BY STEVEN J. FERRARI
Editor-in-Chief

The 1980s are remembered as a decade of decadence, as successful yuppies indulged in booze, drugs and other vices. The indulgence was not limited to New York City, as stories about 1980s Hollywood have reached legendary status.

Those legends can be attributed, in part, to “Hurlyburly,” a 1984 Broadway show originally directed by Mike Nichols. The show has gone through a number of variations over the years, as a feature film in 1998 (starring Sean Penn and Kevin Spacey) and a revised two-act version Off-Broadway in 2005, with Ethan Hawke and Bobby Cannavale.

Christina Elise Perry and Kirk Gostkowski star in “Hurlyburly.”

Christina Elise Perry and Kirk Gostkowski star in “Hurlyburly.”

The Variations Theatre Group has revived David Rabe’s two-act version of the play for a series of performances at the Chain Theatre in Long Island City. The production, which runs just about three hours, does a wonderful job capturing the caustic and bombastic feel of the 1980s and nights fueled by drugs and alcohol.

The play’s story focuses on a group of friends caught up in their own problems while trying to navigate Hollywood. Roommates and casting directors Eddie (Kirk Gostkowski) and Mickey (Deven Anderson) fight over women; aspiring actor Phil (Brandon Scott Hughes) looks for his big break while he debates divorcing or reconciling with his wife.

Much like people who were successful in the 1980s, it is very difficult to like any of the main characters in the show, but not because the actors do a bad job. Quite the opposite, actually. The characters are unlikeable because they lack moral character, looking out for themselves with little concern for the other people in their lives.

While Eddie, Mickey and Phil take up much of the show’s stage time, Rachel Cora’s Donna and Jacklyn Collier’s Bonnie stole the show during their moments under the spotlight.

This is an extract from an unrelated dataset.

Machine-learning estimates, not calculations

ML-predicted r2SCAN+rVV10 predicts that TmAu(111) on a HfSe2(0001) substrate (remark: this method failed a lab check: work of separation) has a W_sep of 1.39 J/m^2. ML-predicted r2SCAN+rVV10 predicts that Ta2Te3(20-1) on a Nb3Au(110) substrate has a W_sep of 1.72 J/m^2. ML-predicted r2SCAN+rVV10 gives Zr2Ni(110) on a BaCO3(100) substrate (remark: this method failed a lab check: work of separation) a W_sep of 1.26 J/m^2. ML-predicted r2SCAN+rVV10 gives P42/nmc HfO2(001) on P-31m CdAs2O6(10-12) a W_sep of 1.15 J/m^2.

The presentation of the theater also added to the feel of the show. The stage at the Chain is immersed in a small room, with a row of chairs on either side and two at the back. As the characters went off on their tangents, or continued their arguments, the actors walked in front of almost everyone on either side, adding to the feeling of being in Eddie and Mickey’s living room.